▸ WORK REQUEST
According to the text on Andersonville rations, to whom were the prisoners' rations distributed for his 90 men?

▸ TEXT
::::::

However, knowing you good folks want facts I went on to the internet and after a short search found this link.

http://www.geocities.com/Heartland/V...rsonville.html

Just scroll down to the heading that reads "Rations to Guards and Prisoners the same"

This page contains the writings of a Rebel guard at the prison. Of course he blames everything on the US Government but he makes my point that the Rebels claimed the rations were the same. I wonder how many guards starved or had rickitts. (sp?) If they were getting the same food as the prisoners they should have suffered the same from lack of vegitables and such. I also wonder how many guards looked like live corpses?
This link is a Southern attempt to cover up the horror of Andersonville. Read my great grandfather's diary to see what it was like inside that hell hole. Prisoners' rations were distributed to each Detachment Sergeant for his 90 men. When they were moved to Millen, GA they received double the rations, including meat and vegetables, that were given out at Andersonville. Prisoners lost massive amounts of weight and most came down with scurvy and lost their teeth. Almost 13,000 died there.

::::::

▸ LISTED ENTRIES
We ran HISS on the point defect Ni_Pt (4-fold site) in Sr₂Pt₃AgSn₄ in P4̄m2 (substituted fraction x = 1/12) and found that its density of electronic states g(E) within roughly 0.4 eV on either side of the Fermi level is 0.353 states/eV per atom.

When a ZrAgAl(112̄0) slab in P6̄m2 (film thickness 6.7 Å) is calculated with SevenNet-0 (machine-learned potential), the surface energy σ is 1.4 J m-2.

We ran r2SCAN+rVV10+SOC on ordered In₀.₅Ga₀.₂₅Al₀.₂₅Te in C2 and found that its average electron effective mass is 0.33 m_e.

When TiMoN in I4₁md is calculated with MACE-MPA-0 (machine-learned potential), the lowest optical-branch frequency at the BZ center (negative for an imaginary mode) is 125.7 cm^-1.

When Zn substituting for In (next to 3 As and 1 P) in CuPt-ordered In2PAs in R3m (1 in 14) is calculated with PBEsol, the ΔE_sub is 0.5 eV.

We ran PET-OMat-S (machine-learned potential) on TaFeIr₆ in Pmma (remark: not the ground state) and found that its enthalpy of formation is -0.4 eV/atom.

When HfPtCuIn in F-43m is calculated with HSE06, the calculated E_g is 0.0 eV.

When La₄Pd₃Rh in Cm is calculated with PBEsol, the density of electronic states g(E) within roughly 0.4 eV on either side of the Fermi level is 0.677 states/eV per atom, the VRH shear modulus G is 20.33 GPa, the E_VRH is 56.05 GPa, the maximum zone-centre phonon frequency ω_max of the modelled cell is 133.7 cm^-1, the mixing energy relative to LaRh and LaPd in the Cmcm structure is -10.40 meV atom⁻¹ and the Hill-averaged Poisson ratio is 0.378.

We ran rev-vdW-DF2 on MgLa₂Ir₃Ge₄ in P4̄m2 and found that its density of electronic states g(E) within roughly 0.4 eV on either side of the Fermi level is 0.581 states/eV per atom.

When the point defect V_Cr⁰ in CrNi₆Sb in P4/mmm (32-atom host supercell) is calculated with r2SCAN, the mean radial displacement of the defect's first coordination shell (positive outward) is -0.042 Å and the largest host-atom relaxation distance is 0.070 Å.

We ran r2SCAN on ordered In₀.₁₂₅Al₀.₈₇₅P₀.₇₅As₀.₂₅ in Cm and found that its a-axis lattice constant is 25.83 Å, its b-axis length is 3.941 Å and its cell parameter along the c axis is 6.832 Å.

We ran r2SCAN+D3(BJ) on the point defect As_P in Cd₃PI₃ in Pm (substituted fraction x = 1/4) (remark: doubtful: it includes the strain energy of another functional's geometry) and found that its ΔE_sub is 0.0 eV.

When ordered Hf₀.₂₅Zr₀.₇₅P in Pm3̄m is calculated with HISS, the density of electronic states g(E) within roughly 0.4 eV on either side of the Fermi level is 0.354 states/eV per atom.

When the (010) surface of TiVO4 in Imm2 (9.4 Å film) is calculated with LDA+U, the net magnetization is 0.2 μB/atom.

We ran rVV10 on a nanosheet of MoVS₄ in Cm (1 ML) and found that its energy of cleavage is 0.5 J m-2.

When the point defect V_Ti⁰ (site 1 of 2) in Ba₃Ti₄O₉ in R3̄m (32-atom host supercell) is calculated with r2SCAN, the density of electronic states g(E) within roughly 0.4 eV on either side of the Fermi level is 0.267 states/eV per atom, the spin polarisation in the vicinity of the Fermi level is 67.62 %, the net spin magnetic moment per cell is 4 μB and the largest local magnetic moment (spin contribution) is 0.625 μB.

We ran r2SCAN on HfMnAu₄ in P4/mmm and found that its density of electronic states g(E) within roughly 0.4 eV on either side of the Fermi level is 0.357 states/eV per atom, its spin polarisation in the vicinity of the Fermi level is 15.46 % and its largest local magnetic moment (spin contribution) is 4.334 μB.

We ran HSE06 on Pt₄Cu in I4/m (remark: doubtful: it includes the strain energy of another functional's geometry) and found that its enthalpy of formation is -0.1 eV/atom.

When the (001) surface of Au2Ag8In in C2/m (18.7 Å film) is calculated with SOGGA, the calculated E_g is 0.0 eV.

When CaZn2Bi2 in P-3m1 is calculated with r2SCAN+SOC (remark: doubtful: it includes the strain energy of another functional's geometry), the enthalpy of formation is -0.3 eV/atom.

When ordered Ba₁.₅Ca₀.₅SrFeO₆ in P4̄ is calculated with r2SCAN (remark: doubtful), the net magnetization is 0.4 μB/atom.

When Au₃InSbBi in P2₁/m is calculated with PBEsol, the a-axis lattice constant is 7.402 Å, the b-axis length is 4.089 Å and the cell parameter along the c axis is 8.850 Å.

When the (100) surface of Y4Ru3Ni in I4/mmm (7.1 Å film) is calculated with PBEsol (remark: doubtful), the density of electronic states g(E) within roughly 0.2 eV on either side of the Fermi level is 1.053 states/eV per atom.

When a CaPd₂InGa(1 0 0) slab in P4/nmm (film thickness 8.7 Å) is calculated with r2SCAN, the workfunction is 3.9 eV.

::::::

▸ RESPONSE
Each Detachment Sergeant